If we look at the most common type of ACLs in use, especially for network security, these ACLs apply to forwarding traffic. This is quite common on a dedicated firewall, but these ACLs can (and should) be implemented between each host when possible, and at every switch port if not. There are many cases where a single server in a network is compromised and can then start attacking other hosts behind the classic router/firewall. These forwarding ACLs only really need to be applied on ports that have hosts directly attached to them. More specifically, they should be applied on “edge” ports in the controlled OpenFlow domain. Links between switches managed by the same controller should not need to apply the ACLs and often spine or aggregator switches allow for fewer ACL entries as a tradeoff for higher switching bandwidth. Furthermore, not only should forwarding ACLs be applied to edge ports, but in most networks, they should be applied to all edge ports. Wouldn’t it be nice if you could just tell the controller that, no matter the topology, apply a specific ACL to a certain port classification?
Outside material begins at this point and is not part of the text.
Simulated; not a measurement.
{"series": "XPS shifts: oxygen vacancies in amorphous InGaZnO₄ (cooled at 3 K/ps)", "what_changes": "the site", "about": "These values are gathered from the members' own records, and the series may have further members that aren't given here. A pair of members is compared in the methods that have both. The methods disagree on it if two put it in opposite orders, each by more than any stated margin, and it's otherwise too close to tell if one is within that margin. Signs are counted likewise. A percentage is null where the mean size is within the margin. Agreement between methods doesn't show that they're right.", "quantities": [{"quantity": "the change from the perfect film in the mean initial-state shift of the O within 4 Å of the defect at charge 0, in eV", "methods_and_checks": ["Plane-wave PAW DFT in VASP 6.6.1, with the potentials In_d, Ga_d_GW, Zn, O and H, at 450 eV, in a periodic amorphous cell of about 72 metal atoms, made self-consistent at the one k-point (¼, ¼, ¼). Each run begins with a rough one in PBEsol, which in a charged cell gives a BRMIX warning, as it starts from neutral atoms. Every run is a single point at a structure that r²SCAN relaxed in our DFT code, in a cell that a learned potential had quenched. A defect's structure is a minimum from a search about one site. It needn't be the lowest there, nor its charge the stable one. The cell has one defect for about 100 O, and a uniform background cancels any charge. Its O are matched to the perfect film's by the least movement, which also names any vacant site, and a distance from the defect is from the nearest of that site and its H. r²SCAN and LAK are meta-GGAs, and HSE06 is a screened hybrid. A shift is a core electron's binding energy, as XPS sees it, less its element's mean in the perfect cell. An initial-state shift has no hole, and is that of the depth of r²SCAN's 1s level, for the metals too. A shift with the hole comes from the cost in total energy of taking an electron from one atom's O 1s, In 3d, Ga 2p or Zn 2p shell and out of the cell, while the valence electrons relax, without spin, and the atoms and the other core electrons are held. That cost less the 1s level's depth is set against its mean over eight O, or two atoms of that metal, drawn at random from the perfect cell, and the difference is added to the initial-state shift. A defect's cell is aligned with the perfect one on the levels of the half of the atoms that lie furthest from the defect. The atoms described are any hydroxyl's O, the nearest metal to any H on metal and, where electrons are trapped, the nearby metal or pair of metals whose spheres gain most s electrons in r²SCAN. Beside an H, those must also match the metals that hold the electrons in our DFT code. In a few per cent of traps, the second metal so chosen holds little of them. If that leaves no O or no metal, the most changed one is added, which is that within 4 Å whose 1s level the defect moves most, up or down. In, Ga and Zn count as bonded to O within 2.65, 2.35 and 2.5 Å, and to H within 2.45, 2.2 and 2.25, and H to O within 1.3. An initial-state shift can have the wrong sign beside a defect: in our first 450 or so defects, r²SCAN's hole added 0.4 to 1.0 eV at a hydroxyl, and took 0.3 to 1.0 eV from a metal with trapped electrons, 0.2 ± 0.1 from a hydride's metal and 0.1 ± 0.2 from an O beside a vacancy. Beside a charged defect that was alone, with no free carriers, the shifts would be roughly 0.2 eV higher for each positive charge and lower for each negative one, which can be 100% of them, and that isn't added. The few drawn atoms leave the zero of the shifts with a hole unsure by about 0.04 eV, or 8% of a shift of 0.5 eV. In five defects' cells, a cutoff of 600 eV or four k-points moved r²SCAN's shifts by at most 0.01 eV, or 2% of their mean size. Between gases, such shifts were within about 5% of those of PySCF with all electrons, though each metal had only two or three gases. No larger cell was tried, and no second code has repeated a film. Against hydroxyls' measured O 1s shifts in eight crystalline hydroxides and oxyhydroxides, r²SCAN's were 13% (0.15 eV) off on average, mostly too small, which passes our bar of 25%. LAK's were 11% off, and HSE06's 12%. In amorphous InGaZnO₄, ZnGa₂O₄ and ZnAl₂O₄, seven separations of O 1s from a metal's line, less the same in that metal's own oxide, were 78% (0.19 eV) off in r²SCAN, which misses that bar, though the sources themselves scatter by about 0.3 eV. The shifts of metal–metal bonds in GaSe and InSe had the right sign and were 33% too small, but are too few for a test. No shift at a vacancy or a hydride was checked."], "members": [{"member": "cell 1, site 100", "r²SCAN": 0.02}, {"member": "cell 1, site 114", "note": "Its form leaves a lasting rearrangement of the film.", "r²SCAN": 0.12}, {"member": "cell 1, site 120", "r²SCAN": 0.11}, {"member": "cell 1, site 140", "r²SCAN": -0.1}, {"member": "cell 2, site 106", "r²SCAN": 0.01}, {"member": "cell 2, site 154", "r²SCAN": -0.02}, {"member": "cell 2, site 90", "r²SCAN": -0.14}, {"member": "cell 2, site 92", "r²SCAN": -0.05}, {"member": "cell 3, site 111", "note": "Its form leaves a lasting rearrangement of the film.", "r²SCAN": 0.04}, {"member": "cell 3, site 115", "r²SCAN": 0.0}, {"member": "cell 3, site 72", "r²SCAN": -0.02}, {"member": "cell 3, site 85", "r²SCAN": -0.01}, {"member": "cell 4, site 108", "r²SCAN": 0.01}, {"member": "cell 4, site 151", "r²SCAN": -0.13}, {"member": "cell 4, site 88", "r²SCAN": -0.07}, {"member": "cell 4, site 98", "r²SCAN": 0.01}, {"member": "cell 5, site 112", "note": "Its form leaves a lasting rearrangement of the film.", "r²SCAN": 0.03}, {"member": "cell 5, site 127", "r²SCAN": 0.03}, {"member": "cell 5, site 91", "note": "Its form is shallow in r²SCAN, and may ionise in a larger cell.", "r²SCAN": -0.06}, {"member": "cell 7, site 105", "r²SCAN": -0.01}, {"member": "cell 7, site 114", "note": "Its form is shallow in r²SCAN, and may ionise in a larger cell.", "r²SCAN": 0.1}, {"member": "cell 7, site 75", "r²SCAN": 0.07}, {"member": "cell 7, site 81", "r²SCAN": -0.07}, {"member": "cell 8, site 120", "r²SCAN": 0.04}, {"member": "cell 8, site 156", "r²SCAN": -0.08}, {"member": "cell 8, site 166", "r²SCAN": 0.12}, {"member": "cell 8, site 93", "r²SCAN": -0.02}]}, {"quantity": "the change from the perfect film in the number of the cell's O with an initial-state shift of over +0.8 eV at charge 0", "methods_and_checks": ["Plane-wave PAW DFT in VASP 6.6.1, with the potentials In_d, Ga_d_GW, Zn, O and H, at 450 eV, in a periodic amorphous cell of about 72 metal atoms, made self-consistent at the one k-point (¼, ¼, ¼). Each run begins with a rough one in PBEsol, which in a charged cell gives a BRMIX warning, as it starts from neutral atoms. Every run is a single point at a structure that r²SCAN relaxed in our DFT code, in a cell that a learned potential had quenched. A defect's structure is a minimum from a search about one site. It needn't be the lowest there, nor its charge the stable one. The cell has one defect for about 100 O, and a uniform background cancels any charge. Its O are matched to the perfect film's by the least movement, which also names any vacant site, and a distance from the defect is from the nearest of that site and its H. r²SCAN and LAK are meta-GGAs, and HSE06 is a screened hybrid. A shift is a core electron's binding energy, as XPS sees it, less its element's mean in the perfect cell. An initial-state shift has no hole, and is that of the depth of r²SCAN's 1s level, for the metals too. A shift with the hole comes from the cost in total energy of taking an electron from one atom's O 1s, In 3d, Ga 2p or Zn 2p shell and out of the cell, while the valence electrons relax, without spin, and the atoms and the other core electrons are held. That cost less the 1s level's depth is set against its mean over eight O, or two atoms of that metal, drawn at random from the perfect cell, and the difference is added to the initial-state shift. A defect's cell is aligned with the perfect one on the levels of the half of the atoms that lie furthest from the defect. The atoms described are any hydroxyl's O, the nearest metal to any H on metal and, where electrons are trapped, the nearby metal or pair of metals whose spheres gain most s electrons in r²SCAN. Beside an H, those must also match the metals that hold the electrons in our DFT code. In a few per cent of traps, the second metal so chosen holds little of them. If that leaves no O or no metal, the most changed one is added, which is that within 4 Å whose 1s level the defect moves most, up or down. In, Ga and Zn count as bonded to O within 2.65, 2.35 and 2.5 Å, and to H within 2.45, 2.2 and 2.25, and H to O within 1.3. An initial-state shift can have the wrong sign beside a defect: in our first 450 or so defects, r²SCAN's hole added 0.4 to 1.0 eV at a hydroxyl, and took 0.3 to 1.0 eV from a metal with trapped electrons, 0.2 ± 0.1 from a hydride's metal and 0.1 ± 0.2 from an O beside a vacancy. Beside a charged defect that was alone, with no free carriers, the shifts would be roughly 0.2 eV higher for each positive charge and lower for each negative one, which can be 100% of them, and that isn't added. The few drawn atoms leave the zero of the shifts with a hole unsure by about 0.04 eV, or 8% of a shift of 0.5 eV. In five defects' cells, a cutoff of 600 eV or four k-points moved r²SCAN's shifts by at most 0.01 eV, or 2% of their mean size. Between gases, such shifts were within about 5% of those of PySCF with all electrons, though each metal had only two or three gases. No larger cell was tried, and no second code has repeated a film. Against hydroxyls' measured O 1s shifts in eight crystalline hydroxides and oxyhydroxides, r²SCAN's were 13% (0.15 eV) off on average, mostly too small, which passes our bar of 25%. LAK's were 11% off, and HSE06's 12%. In amorphous InGaZnO₄, ZnGa₂O₄ and ZnAl₂O₄, seven separations of O 1s from a metal's line, less the same in that metal's own oxide, were 78% (0.19 eV) off in r²SCAN, which misses that bar, though the sources themselves scatter by about 0.3 eV. The shifts of metal–metal bonds in GaSe and InSe had the right sign and were 33% too small, but are too few for a test. No shift at a vacancy or a hydride was checked."], "members": [{"member": "cell 1, site 100", "r²SCAN": 0.0}, {"member": "cell 1, site 114", "note": "Its form leaves a lasting rearrangement of the film.", "r²SCAN": 1.0}, {"member": "cell 1, site 120", "r²SCAN": 2.0}, {"member": "cell 1, site 140", "r²SCAN": 1.0}, {"member": "cell 2, site 106", "r²SCAN": 1.0}, {"member": "cell 2, site 154", "r²SCAN": -4.0}, {"member": "cell 2, site 90", "r²SCAN": 1.0}, {"member": "cell 2, site 92", "r²SCAN": -2.0}, {"member": "cell 3, site 111", "note": "Its form leaves a lasting rearrangement of the film.", "r²SCAN": 3.0}, {"member": "cell 3, site 115", "r²SCAN": 1.0}, {"member": "cell 3, site 72", "r²SCAN": 0.0}, {"member": "cell 3, site 85", "r²SCAN": 0.0}, {"member": "cell 4, site 108", "r²SCAN": 1.0}, {"member": "cell 4, site 151", "r²SCAN": -2.0}, {"member": "cell 4, site 88", "r²SCAN": 0.0}, {"member": "cell 4, site 98", "r²SCAN": -1.0}, {"member": "cell 5, site 112", "note": "Its form leaves a lasting rearrangement of the film.", "r²SCAN": 2.0}, {"member": "cell 5, site 127", "r²SCAN": 0.0}, {"member": "cell 5, site 91", "note": "Its form is shallow in r²SCAN, and may ionise in a larger cell.", "r²SCAN": 1.0}, {"member": "cell 7, site 105", "r²SCAN": -1.0}, {"member": "cell 7, site 114", "note": "Its form is shallow in r²SCAN, and may ionise in a larger cell.", "r²SCAN": -1.0}, 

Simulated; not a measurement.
{"material": "P-31m Ta₂N(10-10) on I4/mcm Mo₅Si₃(101)", "family": "joints between two conductors", "design": {"substrate": "Mo5Si3", "film": "Ta2N", "fit": 1}, "method": "One abrupt interface between two stoichiometric slabs in vacuum, at 0 K, with the film strained to the substrate. Indices are on the axes of each space group's standard setting. Each crystal was relaxed beforehand in r²SCAN+rVV10 in VASP. The learned potential PET-MAD ranked its faces and endings, and with D3 chose the arrangement, and but for magnetic metals and some other magnets set the film's thinning and inner displacements and each slab's far face, which DFT holds as they are. r²SCAN+rVV10 in our DFT code (PAW, 480 eV, dipole correction) relaxed up to 6 Å on each side of the interface, and the same atoms of each slab alone, for up to three pairs of endings. The values are those of the pair with the highest work of separation less the cost of its two cuts, which is the potential's less what the bare slabs gain in DFT.", "check_against_measurements": {"summary": "The works were compared with published values for 30 pairs. The 6 pairs of solid elements, whose values rest on estimated surface energies, were 0.27 J/m² off (root mean square), but the 24 of a metal on a carbide, nitride or boride, mostly measured as liquid drops and then raised by 28% (the median by which the solid metals' calculated surface energies exceed their liquids' measured surface tensions), were 1.3 J/m² too high on average, and their differences hardly beat predicting none (1.15 against 1.26 J/m²). The work functions of 41 faces, nearly all of elements, were 0.31 eV off, and 0.11 eV too low on average. Works between other compounds, and the distance, are unchecked. About a fifth of the library was added after this comparison: most of its magnets, ordered alloys and semimetals, every crystal of over 24 atoms, and those with Pr, Nd or a noble gas.", "properties": {"work of separation": {"bar": "missed, with an error in a change of 1.18 J/m², against a bar of 0.45 and 1.44 for predicting no change", "least_change_taken_as_resolved": "1.45 J/m²"}, "contact potential": {"bar": "missed, with an error in a change of 0.41 eV, against a bar of 0.30 and 0.82 for predicting no change", "least_change_taken_as_resolved": "0.45 eV"}}}, "warnings": ["Nothing tests how far the two crystals would react in time, or whether this interface could be grown. Other faces, endings or oxygen contents can give very different values."], "substrate": {"formula": "Mo5Si3", "space_group": "I4/mcm", "lattice_lengths_A": [9.634, 9.634, 4.892], "face": "(101)", "cells_in_the_ending": 1, "outer_planes_before_relaxing": "Mo, Mo at 0.7 Å, MoSi at 1.2 Å, Mo₂Si at 1.5 Å", "on_the_relaxed_bare_face": "each element's outermost atom lies at a depth of 0.0 Å for Mo and 0.6 Å for Si", "bare_work_function_eV": 4.26}, "film": {"formula": "Ta2N", "space_group": "P-31m", "lattice_lengths_A": [5.279, 5.279, 4.923], "face": "(10-10)", "cells_in_the_ending": 1, "outer_planes_before_relaxing": "Ta₂N, Ta₂N at 1.5 Å", "on_the_relaxed_bare_face": "each element's outermost atom lies at a depth of 0.0 Å for N and 0.1 Å for Ta", "note": "The lattice lengths are the unstrained crystal's, and the bare levels the strained film's.", "bare_work_function_eV": 4.23}, "fit": "2 cells of Ta₂N(10-10) on 1 of Mo₅Si₃(101), with [1-21-3] along [1-1-1], in 52.0 Å² and 102 atoms; the film is strained by +2.3% and −2.2% in the plane and +0.4% along its normal", "values": {"work_of_separation_J_per_m2": 4.91, "shortest_distance_across_A": 2.09, "contact_potential_eV": -0.04}, "standard_errors": {}, "definitions": {"work_of_separation_J_per_m2": "The energy to part the interface into two relaxed slabs, with the film still strained.", "shortest_distance_across_A": "The shortest distance between an atom of the substrate and one of the film.", "contact_potential_eV": "The film's work function less the substrate's, on the bare faces that join."}, "search": ["the learned potential PET-MAD, with D3's dispersion, relaxed 48 placings of 3 pairs of endings, and has a work of separation of 5.08 J/m² for this one", "Mo₅Si₃ ends, before relaxing and in one cell of its face, in Mo, Mo at 0.7 Å, MoSi at 1.2 Å, Mo₂Si at 1.5 Å", "Ta₂N ends, before relaxing and in one cell of its face, in Ta₂N, Ta₂N at 1.5 Å"], "other_endings": ["in the same DFT with Mo₅Si₃ ending in Mo, MoSi at 0.5 Å, Mo₂Si at 0.8 Å, Si at 1.1 Å, which ranks 0.21 J/m² behind: contact potential −0.29 eV and work of separation 4.55 J/m², with a bare work function of 4.52 eV for Mo₅Si₃ and N–Si nearest across (its joined cell's furthest atom, of Si, moved 0.48 Å)", "in the same DFT with Mo₅Si₃ ending in MoSi, Mo₂Si at 0.4 Å, Si at 0.7 Å, Mo at 1.1 Å, which ranks 0.64 J/m² behind: contact potential −0.28 eV and work of separation 4.28 J/m², with a bare work function of 4.50 eV for Mo₅Si₃ and N–Mo nearest across (its joined cell's furthest atom, of Ta, moved 0.33 Å)"], "bonding": "shortest distance across 2.09 Å (N–Mo, the film's atom first); contacts within 1.17 times their covalent radii and 0.7 Å of both atoms' shortest: N–Mo 5.8 per nm² at 2.09–2.34 Å, Ta–Mo 17.3 per nm² at 2.62–3.17 Å, Ta–Si 7.7 per nm² at 2.68–2.86 Å", "structure": {"cell_A": [[7.238, 0.0, 0.0], [0.827, 7.19, 0.0], [0.0, 0.0, 40.32]], "symbols": "Si Mo Mo Si Mo Si Mo Mo Si Mo Mo Si Mo Si Mo Mo Si Mo Mo Si Mo Si Mo Mo Si Mo Mo Si Mo Si Mo Mo Si Mo Mo Si Mo Si Mo Mo Si Mo Mo Si Mo Si Mo Mo Ta Ta N Ta Ta N Ta Ta N Ta Ta N Ta Ta N Ta Ta N Ta Ta N Ta Ta N Ta Ta N Ta Ta N Ta Ta N Ta Ta N Ta Ta N Ta Ta N Ta Ta N Ta Ta N Ta Ta N Ta Ta N", "substrate_atoms": 48, "positions_from_the_learned_potential_A": [[0.79, 2.93, 7.37], [6.79, 5.14, 7.67], [0.52, 0.45, 7.6], [4.5, 4.05, 7.5], [3.05, 1.91, 7.9], [5.09, 0.34, 7.89], [2.19, 4.79, 8.41], [6.02, 2.48, 8.94], [3.07, 7.0, 9.35], [5.1, 5.5, 9.64], [7.74, 6.96, 9.73], [3.75, 3.34, 9.77], [1.38, 2.21, 9.91], [7.33, 4.35, 10.09], [4.24, 0.89, 10.49], [2.34, 4.99, 11.15], [6.49, 1.52, 11.57], [5.24, 3.68, 11.8], [6.92, 6.17, 11.92], [2.9, 2.58, 11.93], [1.53, 0.37, 12.02], [4.37, 6.05, 12.27], [0.55, 3.38, 12.67], [4.41, 1.04, 13.34], [1.42, 5.56, 13.73], [3.42, 4.04, 13.98], [6.1, 5.44, 14.09], [2.07, 1.84, 14.09], [6.97, 0.74, 14.2], [5.69, 2.91, 14.43], [3.43, 6.61, 14.81], [0.73, 3.53, 15.51], [4.85, 0.03, 15.89], [3.57, 2.23, 16.11], [5.26, 4.67, 16.3], [1.23, 1.12, 16.26], [0.74, 6.09, 16.35], [2.71, 4.53, 16.74], [6.13, 1.92, 16.93], [3.56, 6.78, 17.61], [7.1, 4.12, 18.06], [1.71, 2.51, 18.39], [4.49, 4.11, 18.68], [0.44, 0.36, 18.47], [6.2, 6.48, 18.42], [4.0, 1.54, 18.5], [1.96, 5.29, 19.22], [6.13, 1.92, 19.61], [7.24, 3.75, 32.81], [3.29, 2.92, 32.81], [5.27, 3.34, 32.95], [5.14, 4.87, 31.43], [5.4, 1.8, 31.43], [1.65, 3.34, 31.49], [3.1, 3.04, 29.88], [7.43, 3.64, 29.88], [5.27, 3.34, 29.91], [5.4, 1.84, 28.37], [5.13, 4.84, 28.36], [7.28, 5.14, 28.36], [3.11, 3.06, 26.83], [7.42, 3.62, 26.83], [6.87, 1.54, 26.83], [5.13, 4.85, 25.3], [5.4, 1.83, 25.3], [3.24, 1.53, 25.31], [7.43, 3.61, 23.81], [3.1, 3.04, 23.8], [5.27, 3.36, 23.77], [5.13, 4.88, 22.25], [5.4, 1.83, 22.29], [5.65, 6.95, 22.19], [3.19, 2.94, 20.79], [7.39, 3.86, 20.81], [5.26, 3.43, 20.76], [3.21, 0.16, 32.81], [7.33, 6.52, 32.81], [2.06, 6.94, 32.95], [1.11, 1.28, 31.43], [2.19, 5.4, 31.43], [5.68, 6.94, 31.49], [7.13, 6.64, 29.88], [3.4, 0.04, 29.88], [2.06, 6.93, 29.91], [2.2, 5.43, 28.37], [1.09, 1.24, 28.36], [3.25, 1.54, 28.36], [7.14, 6.65, 26.83], [3.38, 0.03, 26.83], [3.66, 5.14, 26.83], [1.09, 1.25, 25.29], [2.2, 5.43, 25.3], [7.28, 5.13, 25.31], [3.39, 0.05, 23.76], [7.16, 6.65, 23.79], [2.07, 6.95, 23.73], [1.09, 1.24, 22.14], [2.29, 5.35, 22.27], [1.63, 3.3, 22.22], [7.25, 6.67, 20.85], [3.32, 0.04, 20.59], [2.13, 6.78, 20.81]], "relaxed_positions_A": [[0.79, 2.93, 7.37], [6.79, 5.14, 7.67], [0.52, 0.45, 7.6], [4.5, 4.05, 7.5], [3.05, 1.91, 7.9], [5.09, 0.34, 7.89], [2.19, 4.79, 8.41], [6.02, 2.48, 8.94], [3.07, 7.0, 9.35], [5.1, 5.5, 9.64], [7.74, 6.96, 9.73], [3.75, 3.34, 9.77], [1.38, 2.21, 9.91], [7.33, 4.35, 10.09], [4.24, 0.89, 10.49], [2.34, 4.99, 11.15], [6.49, 1.52, 11.57], [5.24, 3.68, 11.8], [6.92, 6.17, 11.92], [2.9, 2.58, 11.93], [1.53, 0.37, 12.02], [4.37, 6.05, 12.27], [0.55, 3.38, 12.67], [4.41, 1.04, 13.34], [1.42, 5.56, 13.73], [3.42, 4.04, 13.98], [6.1, 5.44, 14.09], [2.07, 1.84, 14.09], [6.96, 0.76, 14.2], [5.7, 2.93, 14.44], [3.43, 6.62, 14.77], [0.75, 3.56, 15.55], [4.86, 0.03, 15.89], [3.57, 2.23, 16.11], [5.26, 4.69, 16.33], [1.23, 1.12, 16.27], [0.78, 6.09, 16.34], [2.75, 4.52, 16.78], [6.13, 1.93, 16.92], [3.58, 6.79, 17.64], [7.1, 4.13, 18.1], [1.7, 2.51, 18.39], [4.5, 4.12, 18.75], [0.45, 0.35, 18.48], [6.18, 6.5, 18.41], [3.99, 1.56, 18.54], [2.03, 5.28, 19.28], [6.12, 1.89, 19.65], [7.26, 3.73, 32.84], [3.32, 2.91, 32.83], [5.29, 3.32, 32.98], [5.16, 4.86, 31.46], [5.42, 1.79, 31.46], [1.67, 3.33, 31.52], [3.12, 3.03, 29.91], [7.46, 3.62, 29.91], [5.29, 3.32, 29.93], [5.43, 1.82, 28.39], [5.15, 4.82, 28.39], [7.3, 5.12, 28.38], [3.13, 3.04, 26.86], [7.44, 3.61, 26.86], [6.89, 1.52, 26.86], [5.15, 4.83, 25.34], [5.43, 1.82, 25.36], [3.27, 1.52, 25.35], [7.46, 3.6, 23.84], [3.12, 3.01, 23.83], [5.29, 3.34, 23.81], [5.14, 4.85, 22.28], [5.45, 1.81, 22.34], [5.67, 6.92, 22.23], [3.22, 2.9, 20.84], [7.43, 3.81, 20.86], [5.29, 3.4, 20.83], [3.23, 0.14, 32.84], [7.35, 6.5, 32.83], [2.08, 6.92, 32.98], [1.13, 1.26, 31.46], [2.21, 5.38, 31.46], [5.7, 6.92, 31.52], [7.15, 6.62, 29.91], [3.42, 0.02, 29.91], [2.08, 6.92, 29.93], [2.22, 5.42, 28.39], [1.12, 1.23, 28.39], [3.27, 1.53, 28.38], [7.17, 6.64, 26.86], [3.41, 0.01, 26.86], [3.68, 5.12, 26.86], [1.11, 1.23, 25.32], [2.22, 5.42, 25.34], [7.3, 5.12, 25.34], [3.42, 0.04, 23.8], [7.17, 6.63, 23.82], [2.09, 6.92, 23.77], [1.13, 1.21, 22.18], [2.33, 5.35, 22.32], [1.67, 3.27, 22.27], [7.24, 6.59, 20.87], [3.35, 0.0, 20.63], [2.14, 6.77, 20.86]], "largest_force_eV_per_A": 0.075}, "run_times": ["structure search with the learned potential PET-MAD and D3 (102 atoms): 258 s on 16 vCPUs (AMD EPYC).", "r²SCAN+rVV10 relaxation of a slab in our DFT code, 7 runs (48 to 102 atoms): 43 to 195 s each on 16 vCPUs (AMD EPYC, Intel Xeon).", "r²SCAN+rVV10 single point of a slab in our DFT code, 7 runs (48 to 102 atoms): 56 to 367 s each on 16 vCPUs (AMD EPYC, Intel Xeon)."]}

Let’s say for a moment that we can tell the controller to enforce certain ACL rules based on the port class. We’ll discuss how the controller will know what the port class is later. The port class can include whether or not the port is on the edge of the network as we mentioned above, but it may also include information such as “untrusted” for WLAN access points or a guest network. Now when we define ACL rules, we can say something like “apply the general ACL where the port is on the network edge” rather than “apply the general ACL on ports 1, 2, 3, 4… on switch DPID 0x…, …”. Not only does this make it easier for the network and security engineer to specify how ACLs are enforced, it also provides a separation of concerns. The security engineer can write the appropriate ACLs to match their security policy and the network engineer can ensure the controller provides any custom classification that isn’t already provided by the controller’s internal topology discovery process.
Topology Management and Port Classification
Just about every major OpenFlow controller framework provides network topology discovery in one form or another. In this set of articles in this track, I’ll be using Ryu’s
ryu.topology library, but the methods I describe should apply equally to ONOS, Open Daylight, and any other OF controller. All that matters is that there is a data structure available to the part of the controller that converts ACLs in to Flow Entries that provides a list of all managed switches, links between the switches, and perhaps hosts discovered on each port. The underlying implementation doesn’t matter so long as the information is there.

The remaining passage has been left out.